I have a 220v 1.5K Longwang VFD and 1.5K 65 mm spindle. I’ve just ordered the 80 mm Z20 slider from 1F and am getting a sleeve printed so I can continue using the 65mm spindle. However, I’d like to upgrade to an 80mm spindle with an ER20 collet.
Will my 7.5 amp 1.5k VFD drive an 8 amp 2.2k spindle
It’ll work until your spindle needs more than 2HP, then it will overload and ruin your carve. Upsize the VFD when you get a larger spindle.
Hey Brian,
yes, but the maximum current flowing through the spindle will be less than what the spindle can take, and provide less maximum power than the spindle is rated, but I assume you intend to put up with that. The rated spindle current (in Ampères) is the most important setting in a VFD. If you have a VFD for 1.5 kW motor, you would probably set the rated motor current to the maximum that the VFD will allow which will probably be less than the rated current of the 2.2 kW spindle. The other way around is also possible, you can run a 1.5 kW spindle on a 2.2 kW VFD since the current is always limited by the VFD, because the rated motor current setting is a mandatory setting that has to be set in every VFD anyway.

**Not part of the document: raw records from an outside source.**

Properties predicted by machine learning for materials that may not exist (not simulated directly):

With ML-r²SCAN+rVV10, we obtain for LaZnSiSb [P31c, no. 159] an elastic shear modulus of 33.8 GPa.
Calculations on Ta4SiB5 [Cmcm] with ML-r²SCAN, from the Fermi surface yield a mean intraband plasma frequency of 4.65 eV.
With ML-r²SCAN, we obtain for arsenic dissolved at low concentration in copper [P6_3/mmc, no. 194] an enthalpy of dissolution of the solute from its elemental form of 0.28 eV.
With ML-HSE06, we obtain for Ni on Al's site in AlSb [F-43m] (remark: further charges may be stable) an acceptor level (−1/0) above Ev of 0.24 eV.
With ML-r²SCAN, we obtain for Th2Cu(332) [I4/mcm, no. 140] a work function φ of 3.39 eV.
Calculations on non-crystalline 40.8In2O3–59.2SiO2 (mol%) with ML-r²SCAN+rVV10 (remark: a learned potential made the glass) yield a Young's modulus (Y) of 88 GPa.
With ML-r²SCAN, quasi-harmonic to first order, we obtain for Ca4Nd3YSc4Se16 [P1] a direction-averaged linear expansion coefficient αL(300 K) computed with the r2SCAN functional of 12.5 10⁻⁶/K.
With ML-r²SCAN+rVV10, we obtain for amorphous Al45Sr31Ti24 oxide (remark: a learned potential made the glass) a Young's modulus (Y) of 85 GPa.
Calculations on CaMg3Ti4O12 [P2/c, no. 13] with ML-r²SCAN (remark: without LO-TO splitting) yield a maximum zone-center phonon frequency (no LO-TO splitting) of 807 1/cm.
With ML-r²SCAN+rVV10 with HSE06 band edges, we obtain for R-3m RbNdS2(10-11) on R-3c IrF3(10-14) (remark: 4f levels left out) an Ev(RbNdS2) - Ev(IrF3) of -0.22 eV.
With ML-HSE06, we obtain for a Mo self-interstitial (Mo_i) in Zn3MoN4 [Pmn2_1, no. 31] (remark: further charges may be stable) an acceptor level (−1/0) above Ev of 2.79 eV.
With ML-r²SCAN with HSE06 band edges, we obtain for Lu5Si3 on In2AsP(001) (remark: this method failed a lab check) an electron barrier height of -0.23 eV.
Calculations on Lu3Ga5O12 garnet with ML-r²SCAN yield an average linear thermal expansion coefficient at room temperature of 7.4 10⁻⁶/K.
Calculations on the (10-10) surface of RbCuSe [P63/mmc] with ML-r²SCAN+rVV10 yield a surface energy γ of 0.48 J/m^2.
With ML-r²SCAN, we obtain for N and H on each other's sites in C6H14N8O10S [C2/c] (charge: 0) a close anti-site pair energy of 0.44 eV.
With an ML model of a learned potential, we obtain for non-crystalline 62MgO–16SiO2–15SrO–7Al2O3 (mol%) a ρ_mass of 3.17 g/cc.
Calculations on non-crystalline Ge39Te22S13Se26 with ML-r²SCAN+rVV10 (remark: a learned potential made the glass) yield a mass density ρm of 4.56 g/cc.
Calculations on non-crystalline Ge34As12Se54 with ML-r²SCAN+rVV10 (remark: a learned potential made the glass) yield a Young's modulus (Y) of 22.2 GPa.
Calculations on amorphous La70Ti14Se14Nb2 oxide with ML-r²SCAN+rVV10 (remark: a learned potential made the glass) yield a formation energy of -3.37 eV/atom.
With ML-r²SCAN, we obtain for CePt2Au(001) [Cmcm, no. 63] a work function φ of 4.18 eV.
Calculations on Ga on the Al site (GaAl) in ordered In0.75Al0.25P [I-42m, no. 121] (under the most favorable growth conditions for the defect) with ML-r²SCAN with HSE06 band edges (remark: further charges may be stable) yield a defect formation energy with EF halfway between the VBM and CBM of -0.01 eV.
With ML-HSE06, we obtain for Y2ZrSe5 [Pnma, no. 62] an estimated bandgap of 1.53 eV.
With ML-r²SCAN+D3, we obtain for non-crystalline Sb8Ge5S87 (remark: a learned potential made the glass) a formation energy of -0.01 eV/atom.
Calculations on migration of the B vacancy in boron phosphide [F-43m, no. 216] (ion charge: 3, path: the easiest) with ML-r²SCAN on a learned potential's paths yield a diffusion energy barrier of 3.70 eV.
Calculations on Ga(010) on a Sr-terminated SrHfO3(010) substrate with ML-r²SCAN+rVV10 (remark: this method failed a lab check) yield an ideal work of separation of 0.97 J/m^2.
Calculations on FeI2F12 [C2/m, no. 12] with ML-r²SCAN+U+rVV10 yield a B0 of 21.6 GPa.
Calculations on Ca3C16Br2 [R-3m] with ML-r²SCAN+rVV10 yield an estimated bandgap of 0.00 eV.
With ML-RPBE, we obtain for Mg3Pd3Se8(0001) [R-3m, no. 166] a RPBE Ead(OH) of 0.75 eV.
With ML-r²SCAN+U, we obtain for Pu(PO4)F [C2/m, no. 12] a mh* of 6.9 m_e.
With ML-r²SCAN, we obtain for Zr4O5N2 [Amm2, no. 38] (at 300 kelvin) an isotopically pure lattice thermal conductivity of 7.9 W/(m·K).
With ML-r²SCAN, we obtain for CaHf2N3(10-12) [P-3m1, no. 164] a work function φ of 1.70 eV.
Calculations on the Ru(10-10)/MoSSe monolayer (S side down) junction with ML-r²SCAN+rVV10 with HSE06 band edges (remark: this method failed a lab check) yield an electron barrier height of 0.71 eV.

By the way, that is also a difference between using a spindle/VFD and using a hand trim router: If the latter gets overloaded, it will overheat and may burn your workshop down, while with the first, if it is exposed to a too high mechanical load (which will make it go beyond the motor current limit) the VFD will stop the spindle, send an alarm, and if your emergency stop circuit is wired correctly, will halt the g-code program running in the CNC controller.
Thanks Aiph (??). Here’s the info on the spindle I’m looking at:
And here’s the info on my current spindle and vfd. It seems that, other than size, the ratings are the same - esp. the 8 amp rating.
Hey Brian,
this looks like a Huanyang HY Series VFD. Unfortunately, it is not capable of Sensorless vector control (SVC) and I consider this to belong to “cheap chinese” VFDs, even if “Huanyang” seems to be a brand.
Regarding the general mandatory VFD settings, you have to set:
Specifally the number of magnetic poles (value to set PD143) is not mentioned in the image you posted above, and since it is “4” by default, your spindle would run at half the speed. On a spindle that runs with 24 000 rpm at 400 Hz, you know that it has two magnetic poles, not four.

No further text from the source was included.